1. The rise of open source foundations

Fifteen years into the movement, it's clear that no single form of open source governance is ideal. While many successful open source projects share characteristics in the abstract, every approach has its pitfalls and every community faces governance challenges. That stated, two themes summarize the recurring strengths of today's most successful open source projects.

First, while they may appear to be democracies, almost all are not. In nearly every case, the right to have a binding voice in determining outcomes -- by voting or as part of a formal consensus -- is granted to a limited number of community participants on the basis of merit associated with contribution of some kind. This results in a strong, relatively stable core leadership comprising the most favored leaders.
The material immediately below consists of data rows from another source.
Relaxed crystal structures

CsLaCdTe3 (R3m), relaxed in r2SCAN:
{"group": "R3m", "cell": {"a": 4.712, "c": 38.388}, "sites": [["Cs", "3a", 0, 0, 0.5957], ["La", "3a", 0, 0, 0.3795], ["Cd", "3a", 0, 0, 0.8317], ["Te", "3a", 0, 0, -0.0005], ["Te", "3a", 0, 0, 0.7579], ["Te", "3a", 0, 0, 0.1907]]}

CsYCdTe3 (R3m), relaxed in r2SCAN:
{"group": "R3m", "cell": {"a": 4.572, "c": 38.239}, "sites": [["Cs", "3a", 0, 0, 0.5942], ["Y", "3a", 0, 0, 0.3769], ["Cd", "3a", 0, 0, 0.8266], ["Te", "3a", 0, 0, -0.0006], ["Te", "3a", 0, 0, 0.7528], ["Te", "3a", 0, 0, 0.188]]}

CsLuCd3Te5 (R3m), relaxed in r2SCAN:
{"group": "R3m", "cell": {"a": 4.555, "c": 61.544}, "sites": [["Cs", "3a", 0, 0, 0.954], ["Lu", "3a", 0, 0, 0.0267], ["Cd", "3a", 0, 0, 0.4317], ["Cd", "3a", 0, 0, 0.1607], ["Cd", "3a", 0, 0, 0.8894], ["Te", "3a", 0, 0, 0.6666], ["Te", "3a", 0, 0, 0.3856], ["Te", "3a", 0, 0, 0.1147], ["Te", "3a", 0, 0, 0.8436], ["Te", "3a", 0, 0, 0.5744]]}

CsCd2ScTe4 (P3m1), relaxed in r2SCAN:
{"group": "P3m1", "cell": {"a": 4.502, "c": 16.433}, "sites": [["Cs", "1c", "2/3", "1/3", 0.8298], ["Sc", "1b", "1/3", "2/3", 0.0937], ["Cd", "1c", "2/3", "1/3", 0.3564], ["Cd", "1a", 0, 0, 0.5911], ["Te", "1a", 0, 0, -0.0005], ["Te", "1c", "2/3", "1/3", 0.1843], ["Te", "1a", 0, 0, 0.4197], ["Te", "1b", "1/3", "2/3", 0.6597]]}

If the project is truly open, anyone can become a recognized contributor if they demonstrate merit, but in the end, "open, meritocratic oligarchy" is more apt than "democracy" in describing the way many open source communities operate: led by a stable group of recognized leaders, whose actions have demonstrated fitness to lead, yet who remain replaceable at any time should others prove more suitable. This characteristic has been clear throughout the history of open source.

A second common theme has become a trend in the past few years. As corporate engagement in open source has become stronger, projects have realized their common ground needs a place of its own, resulting in the rise of independent legal entities that act as containers for open source communities.

Usually labeled "foundations" regardless of their actual legal form, these nonprofit legal entities offer multiple benefits, including:

  • A host for managing fiscal and other shared resources such as trademarks and shared copyrights
  • An employer for staff serving the community and project
  • A guarantor and enabler for governance
  • An infrastructure provider
  • A liability firewall for community participants

These benefits individually reassure different parts of the community, but having them collected into an independent nonprofit frees participants from being unduly concerned about aspects that don't relate to them directly. Consequently, forming a foundation is usually noncontroversial because everyone can see a benefit.